Hey all, I’m currently trying to migrate my servers from NGINX to HAProxy but on restarting the proxies with the new configuration, the conntrack and active connection count skyrockets to around 600k/20k respectively. I’ve been looking at this issue for a week and I have no idea how to proceed. I’ve looked at tcpdumps and other tools like ss but I honestly don’t know what to look for. The logs don’t really show anything. I haven’t tried yet to set them to a verbose mode as they generate so much garbage. Usually, Conntrack is hanging around 15k per server. also what is odd is that if one haproxy reloads the other proxies also spike around 600k in conntrack. what TH could be happening? Thanks for the help
config: global daemon maxconn 50000 user haproxy group haproxy - Pastebin.com (edited)
http-response del-header Connection
You are interfering with haproxy’s connection handling. Don’t do that. I know those crazy hacks (overwriting connection handling headers) are considered normal in the nginx world, but that is definitely not the case with haproxy.

++++++++++++++++++++

What you will do » List every different number that is written with a "k" at its end in the forum thread about moving from NGINX to HAProxy, giving each one once and in order of first appearance.

Supplied information »
++++++++++++++++++++

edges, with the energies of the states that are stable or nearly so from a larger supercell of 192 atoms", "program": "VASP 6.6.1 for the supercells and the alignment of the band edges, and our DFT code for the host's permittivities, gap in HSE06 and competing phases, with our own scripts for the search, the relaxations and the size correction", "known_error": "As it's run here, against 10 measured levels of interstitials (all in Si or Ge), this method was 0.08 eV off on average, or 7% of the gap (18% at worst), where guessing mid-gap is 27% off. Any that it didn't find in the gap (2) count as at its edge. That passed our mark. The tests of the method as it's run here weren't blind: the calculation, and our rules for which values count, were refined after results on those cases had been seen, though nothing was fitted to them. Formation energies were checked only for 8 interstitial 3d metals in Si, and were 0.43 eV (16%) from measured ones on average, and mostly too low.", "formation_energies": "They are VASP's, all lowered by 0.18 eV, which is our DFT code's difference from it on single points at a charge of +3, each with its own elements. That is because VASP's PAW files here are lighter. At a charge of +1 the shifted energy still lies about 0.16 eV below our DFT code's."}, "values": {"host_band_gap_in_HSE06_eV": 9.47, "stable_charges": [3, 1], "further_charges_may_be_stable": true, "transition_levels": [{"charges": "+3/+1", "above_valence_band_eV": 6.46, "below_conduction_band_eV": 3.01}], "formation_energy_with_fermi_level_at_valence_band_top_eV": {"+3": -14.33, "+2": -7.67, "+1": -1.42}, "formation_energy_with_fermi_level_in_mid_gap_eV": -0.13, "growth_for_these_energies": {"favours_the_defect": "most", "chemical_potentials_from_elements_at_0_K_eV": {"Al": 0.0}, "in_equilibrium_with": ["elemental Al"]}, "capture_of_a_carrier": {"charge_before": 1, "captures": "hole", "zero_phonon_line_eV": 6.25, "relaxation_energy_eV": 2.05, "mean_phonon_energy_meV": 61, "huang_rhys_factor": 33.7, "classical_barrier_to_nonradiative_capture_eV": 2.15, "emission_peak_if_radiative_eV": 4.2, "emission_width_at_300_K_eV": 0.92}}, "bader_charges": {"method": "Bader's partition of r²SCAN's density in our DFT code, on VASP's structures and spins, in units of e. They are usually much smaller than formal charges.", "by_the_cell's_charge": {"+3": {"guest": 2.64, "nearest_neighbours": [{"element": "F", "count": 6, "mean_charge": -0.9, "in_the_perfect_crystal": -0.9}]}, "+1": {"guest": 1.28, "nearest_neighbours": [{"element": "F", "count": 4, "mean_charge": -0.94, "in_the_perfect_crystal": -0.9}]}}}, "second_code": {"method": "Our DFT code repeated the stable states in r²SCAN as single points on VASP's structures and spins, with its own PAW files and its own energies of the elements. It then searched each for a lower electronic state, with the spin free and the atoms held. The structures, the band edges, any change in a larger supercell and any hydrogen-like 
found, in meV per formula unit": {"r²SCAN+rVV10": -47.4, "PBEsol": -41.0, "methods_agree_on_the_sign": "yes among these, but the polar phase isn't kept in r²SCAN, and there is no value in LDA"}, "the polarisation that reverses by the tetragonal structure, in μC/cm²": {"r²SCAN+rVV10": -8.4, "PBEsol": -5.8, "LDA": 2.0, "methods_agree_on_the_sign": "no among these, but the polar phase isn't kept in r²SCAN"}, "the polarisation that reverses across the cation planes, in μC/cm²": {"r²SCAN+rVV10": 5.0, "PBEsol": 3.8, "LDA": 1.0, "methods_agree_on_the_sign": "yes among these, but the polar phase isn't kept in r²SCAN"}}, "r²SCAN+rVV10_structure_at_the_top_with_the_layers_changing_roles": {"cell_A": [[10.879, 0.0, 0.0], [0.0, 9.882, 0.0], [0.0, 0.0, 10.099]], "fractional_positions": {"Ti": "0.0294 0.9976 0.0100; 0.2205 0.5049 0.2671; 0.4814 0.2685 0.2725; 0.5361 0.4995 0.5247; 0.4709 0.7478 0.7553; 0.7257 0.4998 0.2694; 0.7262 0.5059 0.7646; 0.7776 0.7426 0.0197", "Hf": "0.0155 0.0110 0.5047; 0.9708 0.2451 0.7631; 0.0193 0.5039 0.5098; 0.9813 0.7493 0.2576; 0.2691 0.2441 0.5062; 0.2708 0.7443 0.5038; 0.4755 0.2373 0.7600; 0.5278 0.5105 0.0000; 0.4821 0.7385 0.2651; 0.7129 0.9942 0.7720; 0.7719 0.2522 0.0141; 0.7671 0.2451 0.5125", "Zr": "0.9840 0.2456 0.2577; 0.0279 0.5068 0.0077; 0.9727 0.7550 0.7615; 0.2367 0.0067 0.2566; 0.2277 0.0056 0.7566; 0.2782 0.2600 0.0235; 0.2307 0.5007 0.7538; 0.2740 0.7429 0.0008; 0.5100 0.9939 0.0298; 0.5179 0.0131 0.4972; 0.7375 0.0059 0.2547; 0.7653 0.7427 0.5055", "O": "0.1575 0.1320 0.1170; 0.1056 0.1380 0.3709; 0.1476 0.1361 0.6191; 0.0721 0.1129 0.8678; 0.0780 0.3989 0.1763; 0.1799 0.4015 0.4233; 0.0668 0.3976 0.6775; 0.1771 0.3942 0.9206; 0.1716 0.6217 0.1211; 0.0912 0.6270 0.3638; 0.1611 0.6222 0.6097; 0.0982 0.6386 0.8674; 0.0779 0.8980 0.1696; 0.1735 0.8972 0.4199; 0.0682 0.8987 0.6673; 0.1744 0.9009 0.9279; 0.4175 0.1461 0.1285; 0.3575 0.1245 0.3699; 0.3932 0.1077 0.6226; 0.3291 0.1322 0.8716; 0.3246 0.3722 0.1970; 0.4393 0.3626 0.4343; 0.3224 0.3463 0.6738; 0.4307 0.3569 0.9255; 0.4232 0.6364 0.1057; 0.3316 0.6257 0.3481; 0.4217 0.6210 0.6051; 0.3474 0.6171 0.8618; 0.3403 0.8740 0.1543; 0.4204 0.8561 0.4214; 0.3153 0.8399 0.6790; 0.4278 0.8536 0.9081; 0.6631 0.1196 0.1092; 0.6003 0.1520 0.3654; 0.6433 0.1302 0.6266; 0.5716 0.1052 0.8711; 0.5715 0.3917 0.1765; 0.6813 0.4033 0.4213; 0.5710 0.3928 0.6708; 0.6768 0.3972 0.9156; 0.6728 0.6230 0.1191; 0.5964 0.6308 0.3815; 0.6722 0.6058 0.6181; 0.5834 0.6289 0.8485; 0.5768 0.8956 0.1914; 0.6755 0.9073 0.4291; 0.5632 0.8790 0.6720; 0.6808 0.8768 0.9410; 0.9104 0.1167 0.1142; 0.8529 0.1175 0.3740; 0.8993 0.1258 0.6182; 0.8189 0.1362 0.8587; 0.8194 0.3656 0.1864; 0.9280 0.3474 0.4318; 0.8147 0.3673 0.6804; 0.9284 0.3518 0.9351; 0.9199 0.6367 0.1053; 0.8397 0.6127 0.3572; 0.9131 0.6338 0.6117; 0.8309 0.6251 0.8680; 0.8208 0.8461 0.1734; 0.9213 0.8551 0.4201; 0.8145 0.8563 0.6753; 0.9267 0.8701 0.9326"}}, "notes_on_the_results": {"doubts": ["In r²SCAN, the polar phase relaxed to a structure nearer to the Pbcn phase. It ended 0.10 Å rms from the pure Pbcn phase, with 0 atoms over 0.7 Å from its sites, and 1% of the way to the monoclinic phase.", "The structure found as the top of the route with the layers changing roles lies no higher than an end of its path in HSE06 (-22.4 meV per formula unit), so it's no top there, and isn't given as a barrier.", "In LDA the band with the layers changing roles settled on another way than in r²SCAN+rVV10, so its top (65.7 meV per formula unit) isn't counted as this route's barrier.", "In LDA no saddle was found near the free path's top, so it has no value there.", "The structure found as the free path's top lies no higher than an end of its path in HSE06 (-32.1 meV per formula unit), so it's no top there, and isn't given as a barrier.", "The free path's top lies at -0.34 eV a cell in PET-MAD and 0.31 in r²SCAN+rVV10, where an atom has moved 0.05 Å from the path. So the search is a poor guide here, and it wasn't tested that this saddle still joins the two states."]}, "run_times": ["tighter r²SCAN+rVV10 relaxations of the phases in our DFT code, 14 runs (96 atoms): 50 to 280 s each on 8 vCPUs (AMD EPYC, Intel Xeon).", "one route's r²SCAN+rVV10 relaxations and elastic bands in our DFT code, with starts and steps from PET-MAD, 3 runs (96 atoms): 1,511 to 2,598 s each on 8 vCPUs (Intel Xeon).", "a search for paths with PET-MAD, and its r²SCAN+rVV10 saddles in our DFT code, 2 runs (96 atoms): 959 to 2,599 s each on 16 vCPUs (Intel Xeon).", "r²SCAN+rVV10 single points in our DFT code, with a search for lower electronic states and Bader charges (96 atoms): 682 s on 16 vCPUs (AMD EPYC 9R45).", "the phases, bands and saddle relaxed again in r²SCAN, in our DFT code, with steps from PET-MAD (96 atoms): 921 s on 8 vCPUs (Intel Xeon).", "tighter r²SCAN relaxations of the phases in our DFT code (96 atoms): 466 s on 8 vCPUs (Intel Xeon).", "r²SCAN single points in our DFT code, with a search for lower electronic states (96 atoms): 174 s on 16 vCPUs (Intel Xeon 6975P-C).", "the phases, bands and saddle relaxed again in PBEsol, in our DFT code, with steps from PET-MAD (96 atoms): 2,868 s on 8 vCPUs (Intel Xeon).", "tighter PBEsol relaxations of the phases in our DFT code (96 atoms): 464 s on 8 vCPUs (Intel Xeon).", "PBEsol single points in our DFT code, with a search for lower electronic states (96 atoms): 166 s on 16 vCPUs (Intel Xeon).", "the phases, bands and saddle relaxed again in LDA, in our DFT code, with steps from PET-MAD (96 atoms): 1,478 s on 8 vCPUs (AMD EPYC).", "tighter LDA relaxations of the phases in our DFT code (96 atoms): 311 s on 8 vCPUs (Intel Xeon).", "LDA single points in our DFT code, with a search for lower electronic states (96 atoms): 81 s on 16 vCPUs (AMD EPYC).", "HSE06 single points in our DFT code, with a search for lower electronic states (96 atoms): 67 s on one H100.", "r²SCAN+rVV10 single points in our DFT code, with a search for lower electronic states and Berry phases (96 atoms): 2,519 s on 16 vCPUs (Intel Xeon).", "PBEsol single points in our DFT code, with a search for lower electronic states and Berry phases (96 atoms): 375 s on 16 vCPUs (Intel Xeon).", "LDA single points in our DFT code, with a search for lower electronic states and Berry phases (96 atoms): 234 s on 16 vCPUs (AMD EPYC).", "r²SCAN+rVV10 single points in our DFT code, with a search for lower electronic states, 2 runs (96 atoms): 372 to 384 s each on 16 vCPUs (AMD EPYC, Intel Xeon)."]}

++++++++++++++++++++

Result of the exercise » 600k, 20k and 15k.